The Green Party, Alliance and People Before Profit (PBP) do not accept either designation and are therefore categorised as “other”. They are opposed to this system of designation and argue the views of their voters should not be excluded from contentious decisions.

The Green Party NI currently has two outgoing Assembly members (MLAs) and eight councillors, and is aiming to increase its number of MLAs in the election on May 5th.

Manifesto pledges

In its manifesto, the party pledged to increase investment in mental health services, end academic selection, deliver a Bill of Rights and introduce a “properly calculated” living wage.

It said it would also invest in renewable energy and ban all forms of fossil fuels, expand public transport and invest in cycling infrastructure, and establish an independent Environmental Protection Agency.

Ms Bailey said the manifesto launched on Thursday outlined a “green vision for a new approach to politics in Northern Ireland” which would ensure that the “multiple and ever-increasing crises in regular people’s lives are addressed.”

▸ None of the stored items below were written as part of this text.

Compound, Space group, System, Method, Result, measured
Ni3InN (210), Pm-3m, no spin, r2SCAN+rVV10, surface energy σ 1.94 J/m², -
CuTe2Br, P2_1/c, -, HSE, computed band gap Eg 1.29 eV, "optical gap 1.2 eV (single crystal, 298 K, spectral reflectance)"
KLaBe4N4, P4/nbm, -, r²SCAN, net magnetic moment μ 0.00 μB per atom, -
LaYAl2O6, Pmc21, -, DD-r2SCANH with spin-orbit coupling, computed band gap Eg 6.75 eV, -
Ag3Sb (201), Pmmn, -, r²SCAN, surface energy σ 0.61 J/m², -
NdNiRuAs2 (112), P4/nmm, -, the study of adsorption in BEEF-vdW (on RPBE's structures), σ_BEEF-vdW(ΔE_ads(O)) 0.25 eV, -
Si–Ge complex in GaN, -, -, HSE06 momentum matrix elements and transition energies, electron radiative capture coefficient 1.39 10⁻¹³ cm³/s, -
MgCuP, Pnma, -, r²SCAN, atomic volume 14.7 A^3/atom, -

Computed values

As measured, Cu2ZnSnS4 (I-4) has a volume of 20.02 Å³/atom (293 K, diffraction). Calculations on kesterite-type CZTS with RPBE yield a V/N of 21.7 Å³ per atom.

With MACE-MPA-0 (machine-learned potential), we obtain for MnMoP2 [No. 164] a V/N of 13.2 Å³ per atom.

According to PET-OMat-S (machine-learned potential), V_Ge^{0} (site 4 of 5) in Ge5Si7 [P3m1] (supercell size: 36 atoms, chemical potential limit: Si-rich) has a ΔEf of 3.48 eV.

optB88-vdW run on LaPtGa2, (001)-oriented film, about 9 Å thick (on the ordered crystal's own axes), with Al for the outermost Ga finished: density of states within about 0.2 eV of the Fermi level = 0.939 states/eV per atom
{"formula": "NaBTiO4", "sg": "I-4", "case": "point defect Cd_B, substitution level 1/5", "xc": "RS-DDH", "M_tot per cell [Bohr magnetons]": 1, "max. atomic spin moment ms [Bohr magnetons]": 0.089}
{"formula": "ordered Al0.5Ga0.5N", "sg": "P3m1", "case": "point defect Va_Al⁰ (site 1 of 2), periodic cell with 32 atoms", "xc": "r2SCAN", "remark": "doubtful: two programs disagree under PBEsol", "M_tot per cell [Bohr magnetons]": 3.001}
{"formula": "Fe", "sg": "Fm-3m", "case": "V substituting for Fe, 1 in 27", "xc": "TM", "remark": "doubtful: the cells may be in different spin or electronic states, so their differences needn't come from the stated change", "M_tot per cell [Bohr magnetons]": 29.09}
{"formula": "Al6BP7", "sg": "R3m", "case": "neutral Al vacancy (site 5 of 6), 56-atom cell", "xc": "LDA", "remark": "doubtful: the moment doesn't fit the electron count, so bands are partly filled on this k-mesh", "M_tot per cell [Bohr magnetons]": 1.22, "max. atomic spin moment ms [Bohr magnetons]": 0.579}
{"formula": "Cr2K2O7", "sg": "C2/c", "case": "vanadium-on-chromium substitution, substitution level 1/8", "xc": "r2SCAN", "M_tot per cell [Bohr magnetons]": 1, "max. atomic spin moment ms [Bohr magnetons]": 0.696}
{"formula": "Mg2InVO6", "sg": "R3", "case": "neutral V-on-In antisite, 40-atom cell", "xc": "LDA", "M_tot per cell [Bohr magnetons]": 2, "max. atomic spin moment ms [Bohr magnetons]": 0.417}
{"formula": "wurtzite MgTe", "sg": "P63mc", "case": "In substituting for Mg, 1 in 18", "xc": "r2SCAN", "M_tot per cell [Bohr magnetons]": 0.972, "max. atomic spin moment ms [Bohr magnetons]": 0.227}
{"formula": "Ga2Ca3O6", "sg": "I4/mmm", "case": "point defect N_O (2-fold site), N doping level: 8.33%", "xc": "r2SCAN+D3(BJ)-ATM", "M_tot per cell [Bohr magnetons]": 1, "max. atomic spin moment ms [Bohr magnetons]": 0.643}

Pb5SnSi2 (I-4, No. 82) by PET-OMAD-S (machine-learned potential) (remark: without LO-TO splitting) => highest zone-center phonon frequency 279 cm-1
CIN (R3m, No. 160), at 3 GPa by HSE06+D3 (remark: without LO-TO splitting) => highest zone-center phonon frequency 2312 cm-1; vs experiment: CIN (R3m) at ambient pressure: highest zone-centre phonon 2172 cm⁻¹ (78 K, Raman)
Ru2LaGeP (I4mm, No. 107), ε_biax = +2% in the (001) plane by SevenNet-0 (machine-learned potential) (remark: without LO-TO splitting) => highest zone-center phonon frequency 319 cm-1
AlWS4 (Cmmm, No. 65), [100]–[001] shear strain: +3.6% by MACE-MPA-0 (machine-learned potential) (remark: without LO-TO splitting) => highest zone-center phonon frequency 417 cm-1
NbLaSr2O6 (R-3, No. 148) by GGA-PBEsol (remark: without LO-TO splitting) => highest zone-center phonon frequency 746 cm-1
In3TeIS (P3m1, No. 156) by GGA-PBEsol (remark: without LO-TO splitting) => highest zone-center phonon frequency 142 cm-1
CdSn (Pm-3m), on the lattice of InSn by r2SCAN meta-GGA (remark: without LO-TO splitting) => highest zone-center phonon frequency 63 cm-1
Pt2Hf3SSe9 (P3m1, No. 156), uniaxial [1-100] strain of -1% by r2SCAN+rVV10 (remark: without LO-TO splitting) => highest zone-center phonon frequency 309 cm-1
Calculated properties

[WC] Ti₃P₂Te₃ in P6̄2m (remark: doubtful): density of states within about 0.2 eV of the Fermi energy = 0.505 states/eV per atom
[DFT (PBEsol)] HfMoN₂ in P6̄m2: density of states within about 0.2 eV of the Fermi energy = 0.615 states/eV per atom, average electron speed at the Fermi level = 2.826 10⁵ m/s
[DFT (PBEsol)] InS in P63mc (remark: doubtful): density of states within about 0.2 eV of the Fermi energy = 0.475 states/eV per atom, average electron speed at the Fermi level = 5.614 10⁵ m/s
[AM05] La₂PtSiO₆ in R3̄: density of states within about 0.2 eV of the Fermi energy = 0.769 states/eV per atom
[TPSS] CoRu₃ in R3̄m (remark: doubtful): density of states within about 0.2 eV of the Fermi energy = 1.367 states/eV per atom, average electron speed at the Fermi level = 4.179 10⁵ m/s
[PBE+D3(BJ)] CuGaSe₂ in P4/mmm: density of states within about 0.2 eV of the Fermi energy = 0.403 states/eV per atom, average electron speed at the Fermi level = 7.571 10⁵ m/s
[r²SCAN+rVV10] InBNBi in Cm: density of states within about 0.2 eV of the Fermi energy = 0.317 states/eV per atom, average electron speed at the Fermi level = 7.216 10⁵ m/s
[GFN1-xTB (tight binding)] PbSiGe6 in Amm2, +0.8% uniaxial strain along [010] (remark: doubtful: the k-mesh, or the interpolation on it, may be too coarse): density of states within about 0.2 eV of the Fermi energy = 0.061 states/eV per atom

Computed values

With GGA-PBEsol, we obtain for Ru5Ir (R32) (remark: without LO-TO splitting) a highest zone-center phonon frequency of 264 cm-1.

Calculations on monoclinic (P21/c) ZrO2 with Sm on 12.5% of the cation sites and compensating vacancies on 3.12% of the O sites (stress-free, one quasi-random Zr28Sm4O62 cell) with HSE06 (remark: not checked against measurements) yield an average ion-clamped dielectric constant ε∞ of 4.40.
DFT results

According to SevenNet-l3i5+D3(BJ) (machine-learned potential), bromoform (CHBr3) (P63) (at 1.5 GPa) has a softest optical mode frequency at q = 0 (negative if unstable) of 28.66 1/cm. According to PET-OMat-S (machine-learned potential), Cs3Rb2CuSbP (#160) has a softest optical mode frequency at q = 0 (negative if unstable) of 38.09 1/cm.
Simulation summary

## 2H-WS2 (space group #194), Be at the W position
hybrid DFT (HSE06) results
distance from the Be atom to its nearest neighbour, S (charge 0): 2.02 Å
displacement of the Be atom from the lattice site (charge 0): 0.81 Å
distance from the Be atom to its nearest neighbour, S (charge -1): 2.02 Å
displacement of the Be atom from the lattice site (charge -1): 0.79 Å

With r²SCAN+rVV10, we obtain for a polar o-phase (Pca21) ZrO$_{2}$ (010) film with 6 layers of metal ions and vacuum on both sides (polar axis c, with 1 × (O replaced by NH) on each face per 27 Å² cell) (remark: not checked against measurements; sensitive to the arrangement of H; the k-mesh can miss a band edge) a two-surface average ionization energy (IE) of 5.73 eV, an electron affinity referenced to the mean vacuum level of the two surfaces of 2.83 eV and a calculated electronic band gap (counting any surface states) of 2.90 eV. With HSE06 on r²SCAN+rVV10 geometries, we obtain for a free-standing (001) film of 6 cation layers cut from tetragonal (P42/nmc) Hf0.5Zr0.5O2 (indexed on a 3.6 × 3.6 × 5.2 Å cell, Hf and Zr in alternate planes, with 1 HCl taken up on each face per 26 Å² cell) (remark: not checked against measurements; the film left that phase as it relaxed, and what it became depends on the search; sensitive to the arrangement of H; the k-mesh can miss a band edge) a two-surface average ionization energy (IE) of 8.55 eV, an electron affinity referenced to the mean vacuum level of the two surfaces of 3.60 eV and a calculated electronic band gap (counting any surface states) of 4.94 eV. With HSE06 on r²SCAN+rVV10 geometries, we obtain for a polar o-phase (Pca21) HfO$_{2}$ (001) film with 2 layers of metal ions and vacuum on both sides (polar axis c, with 2 × (O replaced by 2 F) on each face per 26 Å² cell, faces named by its polarization as cut) (remark: not checked against measurements; the film left that phase as it relaxed, and what it became depends on the search; the k-mesh can miss a band edge) an ionisation potential at the positive polar surface of 8.65 eV, an ionisation potential at the negatively polarised face of 8.65 eV, a χ (P⁺ surface) of 2.14 eV, an electron affinity (negative polarization face) of 2.13 eV and a calculated electronic band gap (counting any surface states) of 6.51 eV.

DFT results

r²SCAN gives Li3YN2 (space group Ia-3) a bulk modulus of 86 GPa.
r²SCAN predicts that Pd8Au2Te (space group C2/m) has a bulk modulus of 165 GPa.
r²SCAN predicts that CrTa3S6 (space group P6322) has a bulk modulus of 92 GPa.
r²SCAN predicts that Pt8Sn (space group I4/mmm) has a bulk modulus of 252 GPa.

Computed values

A film with its surfaces parallel to the (001) planes of potassium fluoride (about 14 Å thick) was studied in HSE06@PBE, where its theoretical Eg^dir equals 7.112 eV. the monoclinic BiSb3S2Te4(010) surface [#8] (4.2 Å film) was studied in GGA-PBE, where its theoretical Eg^dir equals 1.574 eV. An isolated sheet of rhombohedral WSeTe [#160] (2 layers) was studied in PBE+D3(BJ), where its theoretical Eg^dir equals 0.835 eV. Within HSE06@PBE, the (110) surface of zinc-blende ZnS [F-43m] (3.9 Å film) is found to have a theoretical Eg^dir of 3.939 eV. In experiments on bulk ZnS (zinc-blende, F-43m), the band gap is 3.67 eV (298 K, direct, optical absorption). The (11-20) surface of PbMgSSe [R3m] (6.0 Å film) was studied in HSE06@PBE, where its theoretical Eg^dir equals 1.502 eV. Within LAK, the rhombohedral SnSiGe2(11-20) surface [#160] (4.2 Å film, hydrogen-capped) is found to have a theoretical Eg^dir of 2.432 eV. the trigonal Mg2SnS3(10-10) surface [#164] (9.8 Å film) was studied in r2SCAN meta-GGA, where its theoretical Eg^dir equals 1.345 eV. the beta-cristobalite silicon(IV) oxide(110) surface [#122] (10.7 Å film) was studied in r2SCAN meta-GGA, where its theoretical Eg^dir equals 4.251 eV. When bulk SiO2 (P42/mnm) is measured, the optical gap is 8.75 eV (single crystal, 290 K, optical absorption threshold).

Computed values

HfSe2 (hafnium selenide) in P6_3/mmc, no. 194 | SCAN (remark: doubtful: it includes the strain energy of another functional's geometry) | energy relative to the octahedral (1T) structure: 191.7 meV/atom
When HgBe4S5 in I-4m2 is calculated with HSE06, the volume is 16.2 Å³ per atom.

When Ba2H3Br in P-3m1 is calculated with r2SCAN, the volume is 21.9 Å³ per atom. When it is measured, the volume is 21.56 Å³/atom (diffraction).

“The Executive parties have shown time and time again that they cannot deliver the solutions needed when people continue to suffer the consequences.

“The Green Party is the largest opposition party that we have and we represent the main alternative to the broken five-party Executive system,” she said.

The party's deputy leader, Malachy O'Hara, who is a candidate in north Belfast, said the choice between the "traditional parties and the Greens could not be more clear."

He said it was “time to invest in education, it’s time to end segregation, it’s time to end the marketisation of higher education and it’s time to scrap tuition fees.”

The outgoing MLA for North Down, Rachel Woods, said only the Greens understood "how deep, how radical and how urgent the changes we need to make are."

She criticised Northern Ireland’s “shameful” record on environmental issues, and said it had the “lowest emissions reductions in the UK and our per capita emissions are the highest in any part of these islands.

“When the parties of government failed to step up, the Greens stepped in,” she said. “We introduced the climate change bill.”

She said it was time to “deliver the policies and action our people and our planet need. It’s time to force Stormont and take a new approach,” she said.